Sentencing Huntley, Mr Justice Moses emphasised: ‘I have not ordered that this defendant will not spend the rest of his life in prison. The order I make offers little or no hope of the defendant’s eventual release.’ Huntley will be eligible for release in 2042, by which time he will be 68 years old. Even then, he will have to convince the parole board that it is safe to release one of the most publicly despised killers in recent history.

The latest case to call into question the rules governing whole life tariffs came in August 2008, when cop killer David Bieber won an appeal against his sentence to die behind bars. Bieber, a former US marine, shot dead PC Ian Broadhurst during a routine check on a stolen vehicle he was driving in Leeds on Boxing Day, 2003. The gunman shot the policeman point-blank in the head as he lay injured on the ground pleading for his life. Bieber was also convicted of the attempted murder of two of Broadhurst’s colleagues as they attempted to flee the shooting. Three Court of Appeal judges held that the facts of the case,‘horrifying though they were’, did not justify a whole-life term because the ‘substantial degree of premeditation or planning’ detailed in Schedule 21 was not involved. Instead, Bieber was given a minimum term of 37 years.

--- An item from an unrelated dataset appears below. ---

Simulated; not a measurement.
{"formula": "Ba2CmReO6", "space_group": "Fm-3m", "property": "Bader charges", "method": {"name": "r²SCAN, with Bader's analysis of the density", "program": "our DFT code", "known_error": "In our tests on over 100 crystals, our DFT code's and VASP's mean charges of an element differed by 0.01 e in the median, and by about 0.3 e at most, in perchlorates, where our DFT code's match a calculation with all the electrons."}, "notes": ["A Bader charge is not an oxidation state: in a salt it's usually smaller, and in an alloy it also counts how the atoms share the space.", "Our own script averages the atoms' charges, and gives any maximum of the density on a bond between two like atoms of a non-metal or metalloid to those atoms.", "Electrons between the atoms, as in an electride, count as an atom's unless the density has a maximum there.", "The values leave out spin–orbit coupling.", "The remaining notes are on the crystal's structure and ground state.", "Nearly all the compounds of Cm from which the hull is built are copies of like elements' compounds, so a missing competing phase is likelier than usual.", "Without a U, r²SCAN can turn an insulating oxide or halide with moments into a metal.", "The magnetic orders were compared without spin–orbit coupling, which is strong on Re, and can change which is lowest.", "r²SCAN can give a metal moments that are too large, or that the real one lacks, and can choose the wrong order."], "structure": {"cell": {"a": 8.503}, "sites": [["Ba", "8c", 0.25, 0.25, 0.25], ["Cm", "4a", 0, 0, 0], ["Re", "4b", 0.5, 0.5, 0.5], ["O", "24e", 0.2692, 0, 0]], "relaxed_in": "r²SCAN", "starting_structure": "a guess, made by putting other elements into another crystal's structure, with its cell estimated from like compounds, by learned potentials and a fit to DFT's volumes"}, "values": {"mean_charges_e": {"Ba": 1.58, "Cm": 2.03, "Re": 2.57, "O": -1.29}, "mean_basin_volumes_Å3": {"Ba": 23.4, "Cm": 16.1, "Re": 10.1, "O": 13.5}}, "ground_state": {"method": "r²SCAN", "program": "our DFT code", "energy_above_hull_meV_per_atom": 5, "magnetic_order": "ferrimagnetic"}, "run_times": {"this_property": ["Our DFT code, r²SCAN single point with Bader charges (10 atoms, 8×8×8 k-mesh, spin-polarised): 57 s on 4 vCPUs (Intel Xeon)."]}}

Among the murderers featured in this book are a number of notable omissions, the most obvious being Britain’s most notorious serial killer, Yorkshire Ripper Peter Sutcliffe, who was convicted in 1981 – before the inception of whole-life tariffs – of murdering 13 women. At his trial at the Old Bailey, Mr Justice Boreham ‘recommended’ Sutcliffe should serve at least 30 years before being considered for parole.

The Ministry of Justice says Sutcliffe is not on its official list of 36 whole-life sentence prisoners because his tariff has never been ‘formally’ set. As detailed earlier, from their inception in 1983 until November 2002, the tariffs for mandatory life sentence prisoners were set by Home Office ministers. As part of this process, prisoners were entitled to submit written representations to the Secretary of State before their recommended tariff was officially set. The representations gave the prisoner the opportunity to say what he or she thought the tariff should be and were typically prepared by a solicitor.

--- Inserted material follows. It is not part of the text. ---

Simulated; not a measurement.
{"formula": "Ag3ReBr6Cl2", "space_group": "C2/m", "property": "band gap", "method": {"name": "HSE06, without phonons or spin–orbit coupling", "program": "dft", "known_error": "In our tests HSE06 and r²SCAN disagreed on which magnets are half-metals, as on Co₂MnSi and Co₂FeSi, and we have no test of one spin's gap against measurement."}, "notes": ["HSE06 exaggerates a metal's splitting of the spins, and can make a half-metal of one that really has no such gap, or no moments.", "The calculation keeps the crystal's symmetry, so it could miss a gap that needs orbitals or charges to order, or atoms to pair.", "Spin–orbit coupling, which is left out, can open a gap in a partly filled 4d or 5d shell.", "The remaining notes are on the crystal's structure and ground state.", "Without a U, r²SCAN+rVV10 can turn an insulating oxide or halide with moments into a metal.", "The magnetic orders were compared without spin–orbit coupling, which is strong on Re, and can change which is lowest.", "r²SCAN+rVV10 can give a metal moments that are too large, or that the real one lacks, and can choose the wrong order."], "values": {"band_gap_eV": 0.0, "gap_of_one_spin_eV": 1.96}, "structure": {"cell": {"a": 14.225, "b": 7.409, "c": 6.184, "beta": 103.42}, "sites": [["Ag", "2a", 0, 0, 0], ["Ag", "4f", 0.25, 0.25, 0.5], ["Re", "2d", 0, 0.5, 0.5], ["Br", "4i", 0.3856, 0, 0.7497], ["Br", "8j", 0.0962, 0.2584, 0.7374], ["Cl", "4i", 0.165, 0, 0.2552]], "relaxed_in": "r²SCAN+rVV10", "starting_structure": "a calculated one from the Alexandria database"}, "ground_state": {"method": "r²SCAN+rVV10", "program": "dft", "energy_above_hull_meV_per_atom": 40, "band_gap_eV": 0.0, "band_gap_with_spin_orbit_eV": 0.0, "magnetic_order": "ferromagnetic"}, "notes_on_the_results": {"notes": ["It is a half-metal in HSE06: the minority spin has a gap of 1.96 eV, with the Fermi level about 0.3 eV above the gap's lower edge.", "In r²SCAN+rVV10 it is a half-metal too.", "The remaining notes are on the crystal's structure and ground state.", "The ground state's Fermi level lies about 0.5 eV below a gap of about 0.5 eV, with 1 hole between them for every 12 atoms."]}, "run_times": {"this_property": ["HSE06 single point with band energies (12 atoms, 50 k-points, bands at 9 k-points, spin-polarised): 89 s on 16 vCPUs (Intel Xeon).", "HSE06 single point with band energies (12 atoms, 50 k-points, bands at 9 k-points, spin-polarised): 99 s on 32 vCPUs (Intel Xeon).", "PBEsol+U single point, 6 runs (12 atoms, 9 k-points, spin-polarised): 6 to 12 s each on 4 vCPUs (Intel Xeon), summing to 58 s.", "PBEsol+U search for the lowest filling of the orbitals (12 atoms, 9 k-points, spin-polarised, light settings): 9 s on 4 vCPUs (Intel Xeon).", "Together these used 81 vCPU-minutes."]}}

The Secretary of State would not set a prisoner’s tariff until the written representations had been made. Solicitors acting on Sutcliffe’s behalf did not submit these representations, presumably because they were well aware that his sentence would inevitably be increased from the judge’s recommended 30 years.

By virtue of Schedule 22 of the Criminal Justice Act 2003, the High Court is responsible for setting minimum terms for all those prisoners who, like Sutcliffe, were sentenced before the Act came into force but did not receive a tariff from the Secretary of State under the previous arrangements. There were almost 720 such prisoners when the Act came into force. The majority of these cases have now had a minimum term set by a High Court judge and several of them feature in later chapters of this book. Decisions on some cases have yet to be made. According to the Ministry of Justice, it is impossible to predict when individual tariffs on these prisoners are likely to be set.

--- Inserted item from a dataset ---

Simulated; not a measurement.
{"formula": "Cs3HSe2O8", "space_group": "C2/c", "property": "band gap", "method": {"name": "HSE06, without phonons or spin–orbit coupling, but for the values that name the coupling", "program": "dft"}, "values": {"band_gap_eV": 6.09, "gap_type": "direct", "valence_top_at": "Γ", "conduction_bottom_at": "Γ", "least_direct_gap_eV": 6.09, "band_gap_with_spin_orbit_eV": 6.09}, "structure": {"cell": {"a": 16.083, "b": 6.425, "c": 10.975, "beta": 102.67}, "sites": [["Cs", "4e", 0, 0.2515, 0.25], ["Cs", "8f", 0.1903, 0.2784, 0.6526], ["H", "4a", 0, 0, 0], ["Se", "8f", 0.1161, 0.2129, 0.9663], ["O", "8f", 0.0098, 0.1623, 0.9484], ["O", "8f", 0.1243, 0.4329, 0.8958], ["O", "8f", 0.1552, 0.2265, 0.1172], ["O", "8f", 0.156, 0.0166, 0.903]], "relaxed_in": "r²SCAN", "starting_structure": "a calculated one from the Materials Project"}, "ground_state": {"method": "r²SCAN", "program": "dft", "energy_above_hull_meV_per_atom": 0, "band_gap_eV": 4.85, "magnetic_order": "none"}, "notes_on_the_results": {"notes": ["Spin–orbit coupling doesn't change the gap in r²SCAN on this structure, and so is taken not to change HSE06's."], "on_the_method": {"known_error": "In our tests on 19 crystals other than halides to which it gave over 6 eV, HSE06 missed the measured gap, mostly an edge of absorption, by 0.65 eV on average, and was usually too narrow."}}, "run_times": {"this_property": ["HSE06 single point with band energies (28 atoms, 15 k-points, bands at 6 k-points): 32 s on 16 vCPUs (AMD EPYC).", "r²SCAN+SOC single point with band energies (28 atoms, 24 k-points, with a search for the band edges over many further k-points): 37 s on 16 vCPUs (AMD EPYC).", "Together these used 18 vCPU-minutes.", "Of these, the runs added for a study of the band edges with spin–orbit coupling (methods run: r²SCAN+SOC) used 9.9 vCPU-minutes.", "A calculation may also rest on runs that weren't added for it."]}}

Many of the killers on the official list of whole-life prisoners have appealed, without success, against their sentences. Others have accepted from day one that their crimes warrant the ultimate penalty available to British courts. Some are murderers who have killed again while out of prison on life licence, others are psychopathic serial killers who hunted strangers to satisfy an uncontrollable bloodlust. Several men featured within these pages are sexual perverts who killed to indulge their sick desires; other sexual killers snuffed out the lives of their victims simply to avoid identification. A few murdered purely out of greed.

Some of the killers you will have heard of, others you will not. What they all have in common is the fact that they will die behind bars.